Characteristics of Big Data

“Any data which has four Vs i.e. Volume, Variety, Veracity and Velocity can be termed as Big Data”.
Below is a description of all the four Vs:
  1. Volume: Big Data implies that enormous amount of data is involved. Volume represents the amount of data and is one of the main characteristics that makes data “big”. This refers to the mass quantity of data that can be harness to improve decision making.
  1. Velocity: This characteristic represents the pace and steep at which data flows into the receiving system from various data sources 
  1. Variety: Variety defines data of various types and from various data resources  It can contain both structured and unstructured data. 
  1. Veracity: This characteristic represents the trustworthiness of the data or the level of reliability associated with certain types of data.

2013 is predicted as the age of Big Data. and the vendors are ready with their tools sharpened to get and give that extra edge which might make all the differences.

[Reference: Click here to know more in detail about Big Data]


This huge volume of data can be stored in a local system or across a distributed system. So let's first understand what is the difference between the two.

Local Vs Distributed

We can use a local system for storing data that can fit on a local computer on a scale of 0-32 GB depending on RAM. 
Local - Multi core
1 local Machine can have multiple cores. A local process will use the computation resources of a single machine.

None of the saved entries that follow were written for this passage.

At the GGA-PBEsol level, In3Al2N3Sb2 (space group Imm2) shows a cell volume per atom of 19.5 Å^3/atom.
According to rMS-RPBEl, trigonal Al1 Ga2 N2 P1 (space group P3m1, No. 156) (at 15 GPa) has a D(E) averaged from about 0.2 eV below to about 0.2 eV above EF of 0.094 states/eV per atom.
According to GGA-PBEsol, hexagonal Cr1 N1 (space group P6_3/mmc, No. 194) (-1% uniaxial strain along [1-100]) has a D(E) averaged from about 0.2 eV below to about 0.2 eV above EF of 0.659 states/eV per atom, an E_strained − E_unstrained of 1.478 meV atom⁻¹ and a uniaxial normal stress (compression negative) of -6.047 GPa.
According to HSE, monoclinic Bi1 La1 Na2 Se4 (space group P2/m, No. 10) has a cell volume per atom of 27.7 Å^3/atom.
According to GGA-PBEsol, rhombohedral Ag1 Au2 Sn4 (space group R-3m, No. 166) has a cell volume per atom of 23.5 Å^3/atom.
At the HSE03 level, alpha-Ti3AlC2 (+3% shear strain between [1-100] and [0001]) shows a D(E) averaged from about 0.4 eV below to about 0.4 eV above EF of 0.245 states/eV per atom, an E_strained − E_unstrained of 4.785 meV atom⁻¹ and a shear stress τ of 4.040 GPa.
According to AK13, trigonal Ni1 Pt2 Si3 Ti3 (space group P3m1, No. 156) (+1% uniaxial strain along [11-20]) (remark: doubtful) has an average electron effective mass of 0.57 m0.
At the LDA level, cubic Co3 Fe1 (space group Pm-3m, No. 221) shows a magnetic moment of 1.72 μB/atom.
According to r²SCAN, Ti2Nb4Mo8AlAg (space group C2/m) (+0.8% uniaxial strain along [100]) has a cell volume per atom of 16.3 Å^3/atom.
At the rVV10 level, monoclinic C18H10Cl2Sb2 (space group P2_1/c, No. 14) shows an average electron effective mass of 1.63 m0.
According to OFR2, Na2ScRuO6 (space group P4/mmm) (P4/mmm order with 67% unlike pairs) has a D(E) averaged from about 0.4 eV below to about 0.4 eV above EF of 0.399 states/eV per atom, a spin polarization around the Fermi energy of 36.26 % and a largest atomic spin magnetic moment of 0.410 μB.
According to r²SCAN, rhombohedral Lu2 Mo1 N6 W1 (space group R3, No. 146) has a median ħω of optical transitions of 3.935 eV.
At the mBEEF level, WTa2S4Se2 (space group P-6m2) shows a D(E) averaged from about 0.2 eV below to about 0.2 eV above EF of 0.583 states/eV per atom.
At the CAM-B3LYP level, α-CF4 (space group C2/c, No. 15) (at 4 GPa) shows a theoretical smallest valence-to-conduction band gap at the same k-point of 15.88 eV.
According to rVV10, trigonal Ga8 S3 Se5 (space group P3m1, No. 156) (at 2 GPa) has a theoretical electronic band gap of 0.55 eV.
According to r²SCAN, tetragonal Co1 Ni1 Sn2 Sr1 (space group P4/nmm, No. 129) (+1% biaxial strain in the (001) plane) has a lattice parameter a of 4.573 Å, a c-axis length of 9.937 Å, a calculated density of 7.076 g/cc, an average nearest-neighbour interatomic distance of 2.710 Å, a shortest Ni–X distance (X in the first shell) of 2.579 Å and a d_max from Ni to its first coordination shell of 2.579 Å.
According to GW (G0W0@HSE06), SbGa3Se6 (space group P21/m) (on the lattice of SbAs3Se6) has a theoretical electronic band gap of 1.65 eV.
At the PBEsol+DMFT level, Mn4AuC2As (space group P-6m2) shows a theoretical electronic band gap of 0.00 eV.
According to r2SCAN+SOC, tetragonal C1 Ge1 La1 Si1 W2 (space group P4mm, No. 99) has a D(E) averaged from about 0.2 eV below to about 0.2 eV above EF of 0.362 states/eV per atom.
According to LDA (VWN), tetragonal Co4 Pb1 Sc5 (space group P4/mmm, No. 123) has a D(E) averaged from about 0.2 eV below to about 0.2 eV above EF of 0.591 states/eV per atom and a largest atomic spin magnetic moment of 0.000 μB.
According to GGA-PBEsol, TiNi5 (space group Cmmm) has a D(E) averaged from about 0.2 eV below to about 0.2 eV above EF of 1.050 states/eV per atom, a Voigt–Reuss–Hill shear modulus of 94.67 GPa, a modulus of elasticity (Hill average) of 248.4 GPa, a ν_VRH of 0.312, a polycrystalline P-wave velocity of 6.341 km s⁻¹ and an aggregate shear-wave velocity VS of 3.315 km s⁻¹.
At the PBEsol+D3(BJ) level, tetragonal Au2 Sn2 Sr1 (space group P4/nmm, No. 129) shows a cell volume per atom of 23.6 Å^3/atom.
According to HSE, tetragonal Ba1 Co1 Ge2 Pb1 (space group I4mm, No. 107) has a cell volume per atom of 22.2 Å^3/atom.
According to HSE, tetragonal Al2 Mn1 Ni1 (space group P4/mmm, No. 123) (remark: doubtful) has a ΔEf of -0.44 eV/atom.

rSCAN predicts that Pt5SSe8Te in P3m1 has a density of states within about 0.4 eV of the Fermi energy of 0.248 states/eV per atom.

LDA (VWN) predicts that Sr2Sc2O5 in P4/mmm (remark: doubtful) has a harmonic mean of the directional hole effective masses of 1.152 mₑ.

DFT (PBEsol) gives Ir2Ni2Ge3Si in Pm (+3% biaxial strain in the (010) plane) a density of states within about 0.2 eV of the Fermi energy of 0.408 states/eV per atom, a strain energy of 15.96 meV atom⁻¹ and a half-trace of the in-plane stress tensor (compression negative) of 4.768 GPa.

r2SCAN+rVV10 predicts that Zr4GeC2Se in P-6m2 has a heat of formation of -1.19 eV atom⁻¹.

r2SCAN meta-GGA gives KAg2PCl6 in R3 (remark: doubtful: it relaxed to a cell whose proportions differ from the given one's by over 8%) a heat of formation of -0.92 eV atom⁻¹.

DFT-LDA predicts that Zr2Zn3Al3 in Pmmm (remark: doubtful: it includes the strain energy of another functional's geometry) has a heat of formation of -0.46 eV atom⁻¹.

r2SCAN meta-GGA predicts that Cd2ZnS2Se in I4mm has a heat of formation of -0.62 eV atom⁻¹.

r2SCAN meta-GGA gives CdZrF6 in P-31c (-1.5% biaxial strain in the (0001) plane) a mean atomic volume of 15.5 A^3/atom.

HSE06 hybrid DFT gives Li2BeSiTe4 in P1 (+1.5% isotropic strain within the (001) plane) a computed VBM–CBM gap of 1.25 eV.

DFT (PBEsol) predicts that CaRuC in P4/nmm (at 6 gigapascals) has a computed VBM–CBM gap of 0.00 eV.

BLYP gives Au3VSSe3 in R3m (remark: doubtful: it includes the strain energy of another functional's geometry) a heat of formation of -0.28 eV atom⁻¹.

EAM (force field) gives Fe4CoAl5 in P4/mmm a lowest ω_opt(Γ) (< 0 if imaginary) of 77.27 1/cm.

r2SCAN meta-GGA predicts that Mg6RhPt5 in Cmmm (-4.5% uniaxial strain along [010]) has a density of states within about 0.4 eV of the Fermi energy of 0.256 states/eV per atom, a strain energy of 7.968 meV atom⁻¹ and a σ (uniaxial, tension positive) of -3.511 GPa.

PET-OMAD-S (machine-learned potential) predicts that vanadyl phosphate in P4/nmm (P4/nmm before relaxation) has an elastic stiffness c44 of 13.79 GPa, a Poisson's ratio ν_H in the Hill approximation of 0.242, a longitudinal wave speed c_L in a polycrystal of 5.371 km s⁻¹, a transverse elastic wave velocity in the polycrystal of 3.134 km s⁻¹ and a θ_D from the mean sound velocity of 452.8 K.

r2SCAN meta-GGA predicts that BeAg2SiTeSe3 in P1 has a computed minimum direct band gap of 1.650 eV.

HSE06 hybrid DFT predicts that Rb2SrCaAsP in Pm (+1.5% uniaxial strain along [100]) has a mean atomic volume of 36.6 A^3/atom.

DFT-LDA gives LaNiRhSn2 in P4/nmm (remark: doubtful: it includes the strain energy of another functional's geometry) a heat of formation of -0.70 eV atom⁻¹.

r2SCAN meta-GGA gives Lu2AuCu in Pmc21 a density of states within about 0.2 eV of the Fermi energy of 0.700 states/eV per atom.

rigid-ion Morse (force field) predicts that Sr4Sn3O10 in I4/mmm has a lowest ω_opt(Γ) (< 0 if imaginary) of 58.00 1/cm.

DFT-LDA gives MoCoSi in Pnma a density of states within about 0.4 eV of the Fermi energy of 0.829 states/eV per atom.

WC predicts that RuNiPtAl in F-43m has a density of states within about 0.2 eV of the Fermi energy of 1.449 states/eV per atom and an average v_F of 1.624 10⁵ m/s.

HSE06 hybrid DFT gives LiScSeTe in R3m a mean atomic volume of 29.3 A^3/atom.

PET-MAD-S 1.6 (machine-learned potential) gives Ta6FeAlGa in P-6 a mean atomic volume of 16.5 A^3/atom.

r2SCAN meta-GGA predicts that TiMoAuAl5 in Pmm2 has a crystal density of 6.403 g cm⁻³, an average nearest-neighbor distance of 2.670 Å, a lattice constant a of 3.696 Å, a lattice parameter b of 3.845 Å, a c lattice constant of 8.682 Å and an average distance from the Ti site to its 12 nearest neighbors of 2.817 Å.

DFT (PBEsol) gives Pt10SeS7 in P1 a mean atomic volume of 16.7 A^3/atom.

r2SCAN meta-GGA predicts that W2CoAg in Pmm2 (at 2 GPa) has a distance from silver to the furthest atom in its first coordination sphere of 2.861 Å and a ΔV/V of -0.800 %.

OFR2 gives Hf3Ga5 in Pmmm (remark: doubtful: it includes the strain energy of another functional's geometry) a heat of formation of -0.46 eV atom⁻¹.

r2SCAN meta-GGA gives potassium tellurate in I4/mmm a θ_D from the mean sound velocity of 428.5 K.

RPA@PBEsol gives InTiTe2 in P4/mmm (remark: doubtful: it includes the strain energy of another functional's geometry) a heat of formation of -0.39 eV atom⁻¹.

HSE06 hybrid DFT gives IrNiCu9Al in P3m1 a computed VBM–CBM gap of 0.00 eV.

HISS predicts that Hg2CdTe3 in P-3m1 has a lowest ω_opt(Γ) (< 0 if imaginary) of -79.92 1/cm.

r2SCAN meta-GGA predicts that CaLaY2Te4 in Imma (ordered Imma structure with 62% unlike-atom pairs) has a density of states within about 0.4 eV of the Fermi energy of 0.537 states/eV per atom and a total-energy difference E − E(ordered P2/m) of 19.68 meV atom⁻¹.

However if we have larger data set. That means instead of holding the data in-memory on ram we can move it onto a storage on sql database onto a hard drive instead of a a ram. Or we can use a cloud database using SQL Or we will need to use a distributed system, that distributes the data to multiple machines or computer. 
Distributed - Multi core

In case of distributed architecture there will be a controlling core which will control the distribution across several parallel cores. A distributed process has access to the computational resources across a number of machines connected through a network. 
It is easier to scale-out to many lower CPU machines than to try to scale-up to a single machine with high CPU and more ram.

A scenario where every thing is big. "The Big Picture Scenario" 

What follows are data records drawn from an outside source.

Calculated properties

We ran r2SCAN+rVV10 on Fm-3m Pt(111) grown on Fd-3m LaRh2(111) and found that its shortest distance across the interface is 2.67 angstrom.
When Pnma PdSi(011) grown on R-3m MgB9N(10-11) is calculated with r2SCAN+rVV10 (remark: this method failed a lab check: work of separation), the work of separation is 2.54 J/m^2.
We ran a fit to the RPA's screening (on r2SCAN's bands) on Sc2TeO6 (P321) and found that its inverse screening length is 1.43 Å⁻¹.
When Pm-3m YPt3(111) on Fm-3m Au(111) is calculated with r2SCAN+rVV10, the work of separation is 3.05 J/m^2, the shortest distance across the interface is 2.87 angstrom and the work function difference (YPt3 minus Au) is -0.758 eV.
When Cmcm YGe3(010) grown on F-43m GaAs(100), lattice match 2 is calculated with r2SCAN+rVV10 (remark: this method failed a lab check: work of separation), the work of separation is 1.95 J/m^2.
We ran r2SCAN+rVV10 with HSE06 band edges on I4/mmm CaO2(001) covered by P213 RuSi(100) and found that its barrier height for holes going from RuSi to CaO2 is 1.97 eV and its barrier height for electrons going from CaO2 to RuSi is -2.44 eV.
When P4/nmm SnO(001) on Fm-3m CsF(100) is calculated with r2SCAN+rVV10 with HSE06 band edges, the barrier height for holes going from SnO to CsF is 2.63 eV and the barrier height for electrons going from CsF to SnO is -4.47 eV.
When P6/mmm NbAu2(10-10) grown on P63/mmc Ru(10-11), lattice match 2 is calculated with r2SCAN+rVV10, the work of separation is 5.39 J/m^2, the shortest distance across the interface is 2.42 angstrom and the work function difference (NbAu2 minus Ru) is -1.01 eV.
When a Cmcm CrB(010)/R-3m Bi2Se3(0001) Schottky contact is calculated with r2SCAN+rVV10 with HSE06 band edges (remark: this method failed a lab check: a barrier's change between two metals on one substrate), the Schottky barrier to the valence band is 0.867 eV.
We ran r2SCAN+rVV10 with HSE06 band edges on P42/nmc HfO2(101) on Cmcm BaPdS2(110) and found that its barrier height for holes going from HfO2 to BaPdS2 is -2.90 eV and its barrier height for electrons going from BaPdS2 to HfO2 is 2.20 eV.
We ran r2SCAN+rVV10 on Fm-3m Ir(111) grown on Pm-3m RuAl(111) and found that its work of separation is 4.91 J/m^2, its shortest distance across the interface is 2.37 angstrom and its work function difference (Ir minus RuAl) is 0.927 eV.
When R-3c GaF3(10-14) on P213 RuSi(100) is calculated with r2SCAN+rVV10, the work of separation is 1.04 J/m^2, the shortest distance across the interface is 1.67 angstrom and the interfacial dipole energy is 2.94 eV.
We ran r2SCAN+rVV10 on P63/mmc Hf(0001) grown on Fm-3m Cu(111), lattice match 2 and found that its work of separation is 3.91 J/m^2, its shortest distance across the interface is 2.52 angstrom and its work function difference (Hf minus Cu) is -0.521 eV.
When Ba(110)/rock salt-type TiN(001) is calculated with r2SCAN+rVV10, the work of separation is 0.940 J/m^2, the adhesion energy Wad (capped at twice the metal's surface energy) is 0.798 J/m^2, the equilibrium contact angle is 0 degrees and the separation between the metal and substrate slabs is 2.74 angstrom.
When Fm-3m Ag(111) on Aea2 Si2CN4(100) is calculated with r2SCAN+rVV10 (remark: this method failed a lab check: work of separation), the work of separation is 0.896 J/m^2.
We ran r2SCAN+rVV10 on P213 PtAl(100) grown on P6/mmm ScB2(10-11) and found that its work of separation is 2.67 J/m^2, its shortest distance across the interface is 2.20 angstrom and its work function difference (PtAl minus ScB2) is 0.743 eV.
When R-3m Bi(0001) grown on Pbca ZnSb(001) is calculated with r2SCAN+rVV10, the shortest distance across the interface is 2.86 angstrom and the interfacial dipole energy is -0.254 eV.
We ran r2SCAN+rVV10 on W(110)/X1 oxyorthosilicate-type La2SiO5(−101) and found that its separation between the metal and substrate slabs is 1.82 angstrom.
When Fm-3m Ca(100) grown on Cmcm TiSi2(010) is calculated with r2SCAN+rVV10, the shortest distance across the interface is 2.89 angstrom and the work function difference (Ca minus TiSi2) is -2.46 eV.
We ran r2SCAN+rVV10 on P63/mmc Ti2GaN(0001) grown on Fm-3m TiN(100) and found that its work of separation is 3.14 J/m^2, its shortest distance across the interface is 2.12 angstrom and its work function difference (Ti2GaN minus TiN) is 2.01 eV.
When C2/c SrSiO3(11-1) on I4/mmm Ba2HfS4(001) is calculated with r2SCAN+rVV10, the work of separation is 0.476 J/m^2, the shortest distance across the interface is 2.54 angstrom and the interfacial dipole energy is 0.147 eV.
We ran r2SCAN+rVV10 on Ru(0001) on TaN(11−20) (ε-TaN structure) and found that its work of separation is 3.14 J/m^2, its adhesion energy Wad (capped at twice the metal's surface energy) is 3.14 J/m^2, its equilibrium contact angle is 91.9 degrees and its separation between the metal and substrate slabs is 1.89 angstrom.
We ran HSE06 + SOC on the interface of Al0.75Ga0.25N with Al0.5625Ga0.4375N on a (0001) GaN substrate (remark: this method failed a lab check: barrier for holes) and found that its barrier height for holes going from Al0.75Ga0.25N to Al0.5625Ga0.4375N is -0.0652 eV.
We ran HSE06 + SOC on the interface of In0.8125Al0.1875As with AlAs0.375Sb0.625 on a (001) InP substrate and found that its barrier height for electrons going from In0.8125Al0.1875As to AlAs0.375Sb0.625 is 0.825 eV, its barrier height for holes going from In0.8125Al0.1875As to AlAs0.375Sb0.625 is -0.163 eV, its calculated Eg(In0.8125Al0.1875As) is 0.751 eV and its calculated Eg(AlAs0.375Sb0.625) is 1.41 eV.
When the La2ZnNiO6 (11-20) surface (R-3) (non-spin-polarized) is calculated with r2SCAN+U, the surface energy per unit area is 1.29 J/m^2.
When Sb3Al on amorphous ZrO2 is calculated with r2SCAN (remark: a learned potential made the glass), the Φm,vac (separated metal slab) is 4.36 eV and the unrelaxed W_sep is 1.45 J/m^2.
We ran r2SCAN+rVV10 on monolayer MoSSe (S side down) on NiAl(110) and found that its unrelaxed work of adhesion is 0.876 J/m^2, its sheet-to-surface distance is 2.33 angstrom, its contact work function is 4.87 eV and its VL shift on addition of the two-dimensional layer is -0.655 eV.
When an I4/mmm TaNi2(001)/R-3m BaNiF6(10-10) Schottky contact is calculated with r2SCAN+rVV10 with HSE06 band edges (remark: this method failed a lab check: a barrier's change between two metals on one substrate), the Schottky barrier to the conduction band is 0.456 eV and the Schottky barrier to the valence band is 3.53 eV.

Think about an enterprise which has large scale business millions of customers varied business domains. 
We will have silos of data pertaining to same group which otherwise can be called as information only if properly processed by various data governance and data management tool. The fact is there are so many of them. Some in small chunks small in bigger laying across the organization all ready to help you in boosting your sales and revenue but
Yes, there comes the 'but 'factor. 
But you don't know which one to use, which one to rely on, which one to do the magic for you. 

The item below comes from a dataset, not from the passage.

Simulation summary

[hybrid DFT (HSE06)] KCuPaS3 in Cmcm: calculated bandgap energy = 2.08 eV
[r2SCAN shifted to the HSE06 gap + spin-orbit coupling] LaBi2TaO7 in Imma: RI (long-wavelength limit) = 2.41, electronic dielectric constant = 5.80, n(589 nm) = 2.56, Δn (long-wavelength limit) = 0.052, double refraction for 589 nm light = 0.089, photon energy at which the direct absorption coefficient reaches 1 μm⁻¹ = 2.54 eV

Technologists have answers for most of the problem that we face in today's world and to answer your prayer they came up with a special Algorithm to address the problems and challenges of Big Data. The challenges include capture, cleaning, storage, search, sharing, analysis and visualization.
Just like a shepherd cannot take care of an elephant, Big data is difficult to work with using relational databases and desktop statistics and visualization packages. The enormousness of data can only be realized with passing of time and growth of the business. Even the highest scalable software/hardware combo has it limit and after that we need a different approach. It's the time to call the mahout.

There are several algorithms that are written to address this challenge. One of them being Hadoop. 

Apache Hadoop [Reference Click here to know more in detail about Hadoop]]

Apache Hadoop is an open-source software framework that supports data-intensive distributed applications, licensed under the Apache v2 license. It supports the running of applications on large clusters of commodity hardware. The Hadoop framework transparently provides both reliability and data motion to applications.

Let's take a look at all the component of Hadoop ecosphere
Hadoop Ecosphere

As we read above, Hadoop is a way to distribute very large files across multiple machines. It uses the Hadoop Distributed File System (HDFS). HDFS allows a user to work with large data sets. HDFS also duplicates block of data for fault tolerance. It also then uses Map Reduce and MapReduce allows computation on the data.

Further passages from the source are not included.